I haven’t read Fahrenheit 451 since it was on a school reading list over 20 years ago. I recall it as one of the books that taught me that just because a book was on the reading list didn’t mean we would actually study it. Crafty students didn’t buy books until we got to them. Me, I bought everything up front and mostly secondhand; this one was dog-eared and torn, and I raced through it before school even started.
Fast forward 20 (25?) year, and I’d mostly forgotten it – and long since lost that poor dying copy. So when SantaThing brought me a copy I was delighted. Reading it as an adult in the reality-TV explosion of the conformist inane, the vision is all the more terrifying for being 60 years old.
Montag the professional book burner is a rubbish (anti)hero, a perfect product of his world. Even when he is moved to save books rather than burn them, he hasn’t the courage to read them. The saving is an almost unconscious action, but one that continues even as his guilt grows.
When he is pushed into engaging with what he has done by three terrible events in rapid succession, he doesn’t know how. When he seeks guidance, he can’t resist his socially-trained urges to simply react, lash out, live in the now rather than think and plan for the future. The outcome is inevitable, although the ending wasn’t what I expected (or remembered – I seem to have mixed up another robot dog story with my vague memories; possibly Snow Crash or something by Jeff Noon).
The details of media, even technology (unlike so many, Bradbury foresaw wireless communication), social pressure, tv society, lack of consideration of consequences, media scapegoating and pressure to conform are all horribly relevant. There’s all sorts of themes buried here that will tempt me back for another reread: books are initially censored, then banned, because ‘minority groups’ claim they contain damaging content. The entertainment vacuum is filled by inane reality tv and soap operas, delivered by isolating ear-buds – Montag is estranged from Mildred partly because of his own development, but also because they haven’t really talked in years, if ever. And this was written in the 50s – Ray Bradbury must have found the modern world eerily familiar.
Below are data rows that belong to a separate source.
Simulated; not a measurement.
{"formula": "Sb3O7F", "space_group": "Cmmm", "property": "spin–orbit splittings at the band edges", "method": {"name": "r²SCAN with spin–orbit coupling", "program": "dft", "known_error": "In our tests on 11 semiconductors with no atom heavier than tellurium, r²SCAN's split-off energies were typically 5% under the measured ones (in Carrier and Wei, arXiv:cond-mat/0403409), while its gaps are usually too narrow, and its spin splittings have had only one test against measurement (Sakano et al., arXiv:1205.3005)."}, "notes": ["The bands, and so the gap, were made self-consistent with spin–orbit coupling, with no atom moved.", "The crystal has an inversion, which with time reversal keeps every level twofold, so no band's spins are split.", "Coordinates of k are in the reciprocal axes of the conventional cell."], "caution": "The crystal's structure or ground state is in some doubt; see the notes after the results.", "structure": {"cell": {"a": 6.398, "b": 10.831, "c": 3.777}, "sites": [["Sb", "2a", 0, 0, 0], ["Sb", "4i", 0, 0.3041, 0], ["O", "2d", 0, 0, 0.5], ["O", "4j", 0, 0.3184, 0.5], ["O", "8p", 0.1907, 0.1465, 0], ["F", "2b", 0.5, 0, 0]], "relaxed_in": "r²SCAN", "starting_structure": "a calculated one from the Materials Project"}, "values": {"r²SCAN_gap_without_the_coupling_eV": 0.08, "r²SCAN_gap_with_the_coupling_eV": 0.09, "valence_top_at": "near k = (0.33, 0, 0.5)", "conduction_bottom_at": "Γ", "valence_spin_splitting_meV": 0, "valence_spin_splitting_coefficient_α_eV_Å": 0, "conduction_spin_splitting_meV": 0, "conduction_spin_splitting_coefficient_α_eV_Å": 0}, "ground_state": {"method": "r²SCAN", "program": "dft", "energy_above_hull_meV_per_atom": 39, "magnetic_order": "none"}, "notes_on_the_results": {"notes": ["Without the coupling, neither edge is a threefold level that lies clear of the other bands, so no split-off energy is given.", "The remaining notes are on the crystal's structure and ground state.", "In r²SCAN, a gap as narrow as this crystal's is often half the real one, or less."]}, "run_times": {"this_property": ["r²SCAN+SOC single point with band energies (11 atoms, 224 k-points, with a search for the band edges over many further k-points): 12 s on 16 vCPUs (AMD EPYC)."]}}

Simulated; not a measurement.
{"formula": "HoPdGa", "space_group": "Pnma", "property": "plasma frequency and Fermi velocity", "method": {"name": "r²SCAN", "program": "Our DFT code and BoltzTraP2 26.3.1", "known_error": "In our tests on 28 metals, its plasma frequencies missed the measured ones by 13% in the median and were mostly too high, most of all in the magnets Fe and FeSn, at 1.7 and 2.6 times the measured."}, "notes": ["BoltzTraP2 interpolated the bands from 2700 irreducible k-points. The sums over the Fermi surface are at 300 K, without spin–orbit coupling. The plasma frequency is Drude's, unscreened. All electrons are taken to have one mean free path λ, which isn't calculated. Correlations that make electrons heavier are left out.", "The remaining notes are on the crystal's structure and ground state.", "Ho is calculated as trivalent, with its 4f electrons held in the core, so their moment and levels are left out. Its PAW file is pslibrary's, regenerated with an added f projector that was set by agreement with VASP."], "caution": "The crystal's structure or ground state is in some doubt; see the notes after the results.", "values": {"plasma_frequency_eV": 4.0, "rms_fermi_velocity_1e5_m_per_s": 4.81, "resistivity_times_mean_free_path_1e-16_ohm_m2": 15.4, "lowest_plasma_frequency_eV": 3.22, "highest_plasma_frequency_eV": 4.37, "resistivity_times_mean_free_path_along_best_axis_1e-16_ohm_m2": 12.8, "resistivity_times_mean_free_path_along_worst_axis_1e-16_ohm_m2": 24.1}, "structure": {"cell": {"a": 6.884, "b": 4.431, "c": 7.552}, "sites": [["Ho", "4c", 0.0162, 0.25, 0.2004], ["Pd", "4c", 0.2829, 0.25, 0.9056], ["Ga", "4c", 0.179, 0.25, 0.5773]], "relaxed_in": "r²SCAN", "starting_structure": "a calculated one from the Materials Project"}, "ground_state": {"method": "r²SCAN", "program": "our DFT code", "energy_above_hull_meV_per_atom": 0, "magnetic_order_without_4f_moments": "none"}, "notes_on_the_results": {"notes": ["The plasma frequency is 4.37 eV along a, 4.31 along b and 3.22 along c, with a root mean square of 4.00. On their own k-mesh, these sums have 0.51 states per eV and atom at the Fermi level.", "The resistivity times λ is 12.8 × 10⁻¹⁶ Ω m² along a, 13.4 along b and 24.1 along c, with a harmonic mean of 15.4.", "The remaining notes are on the crystal's structure and ground state.", "Learned potentials relaxed some other structures of this formula and put them higher, and DFT didn't calculate them, so one may still be lower."]}, "run_times": {"this_property": ["Our DFT code, r²SCAN single point with band energies, 11 runs (12 atoms, 192 k-points): from 13 s (bands at 69 k-points) to 48 s (bands at 1,078 k-points) on 16 vCPUs (AMD EPYC), summing to 5.2 min.", "BoltzTraP2, band interpolation and Boltzmann transport, 5 runs (12 atoms): from 3 s (8 bands, 69 irreducible k-points) to 44 s (9 bands, 2,700 irreducible k-points) on 4 vCPUs (Intel Xeon), summing to 66 s.", "Together these used 87 vCPU-minutes."]}}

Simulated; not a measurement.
{"formula": "Rb3NbPo4", "space_group": "I-43m", "property": "effective masses", "method": {"name": "r²SCAN+rVV10 without spin–orbit coupling or phonons, as the bare bands' conductivity masses, averaged over each edge's carriers at 300 K", "program": "The DFT code and BoltzTraP2 26.3.1", "known_error": "Without spin–orbit coupling, masses in compounds of Tl, Pb, Bi, Po or At can be far off, and in our tests on two lead chalcogenides were about four times the measured ones or more."}, "notes": ["The distance to the next band is the least at one k-point, among the states within 0.1 eV of the edge.", "Spin–orbit coupling on its heavy atoms can change the masses markedly.", "Spin–orbit coupling splits a degenerate valence top, and in our tests on nine cubic crystals made the holes' density-of-states mass 1.8 times lighter.", "The remaining notes are on the crystal's structure and ground state.", "Nearly all the compounds of Po from which the hull is built are copies of like elements' compounds, so a missing competing phase is likelier than usual.", "The ground state's two gaps alone don't show whether spin–orbit coupling has inverted the bands.", "Without spin–orbit coupling, the gap in r²SCAN+rVV10 of a compound of Pb, Bi or Po can be far wider than the real one, as it is in PbTe and Bi₂Te₃.", "With spin–orbit coupling a gap in r²SCAN+rVV10 is usually too narrow, unless the bands are inverted, so it needn't be nearer the real one than the gap without."], "structure": {"cell": {"a": 8.878}, "sites": [["Rb", "6b", 0, 0.5, 0.5], ["Nb", "2a", 0, 0, 0], ["Po", "8c", 0.1769, 0.1769, 0.1769]], "relaxed_in": "r²SCAN+rVV10", "starting_structure": "a guess, made by putting other elements into another crystal's structure, with its cell estimated from like compounds, by learned potentials and a fit to DFT's volumes"}, "values": {"electron_mass_mₑ": 0.92, "electron_density_of_states_mass_mₑ": 1.4, "effective_density_of_conduction_states_at_300_K_per_cm3": 4.4e+19, "conduction_bottom_at": "H", "distance_to_the_next_conduction_band_eV": 0.0, "hole_mass_mₑ": 0.82, "hole_density_of_states_mass_mₑ": 1.7, "effective_density_of_valence_states_at_300_K_per_cm3": 5.5e+19, "valence_top_at": "H", "distance_to_the_next_valence_band_eV": 0.0}, "ground_state": {"method": "r²SCAN+rVV10", "program": "dft", "energy_above_hull_meV_per_atom": 31, "magnetic_order": "none"}, "notes_on_the_results": {"notes": ["Two bands meet at the conduction bottom, to within 5 meV.", "Three bands meet at the valence top, to within 5 meV."]}, "run_times": {"this_property": ["r²SCAN+rVV10 single point with band energies, 2 runs (8 atoms, 3×3×3 k-mesh): 32 s (bands at 16 k-points) and 53 s (bands at 48 k-points) on 4 vCPUs (Intel Xeon).", "r²SCAN+rVV10 single point with band energies, 3 runs (8 atoms, 3×3×3 k-mesh): from 28 s (bands at 62 k-points) to 78 s (bands at 320 k-points) on 16 vCPUs (Intel Xeon), summing to 2.9 min.", "BoltzTraP2, band interpolation and Boltzmann transport (8 atoms, 5 bands, 106 irreducible k-points): 4 s on 4 vCPUs (AMD EPYC).", "Together these used 52 vCPU-minutes."]}}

It’s not easy reading, although the very familiarity makes the ending seem less neat, less likely, more the rapid close-out of a short story that has made its point (and itself prefers not to focus on consequences).
As ever with classic scifi, women are woefully under served: the fragile muse, the distant wife, the shrieking harridan, and ultimately the entirely invisible – the educated hobos with their memorised literature are all men.
It’s still a great read and a beautifully written novella. I can’t imagine it on screen, so I hope it’s still on the reading lists – and actually studied, not just one of the also-ran inclusions.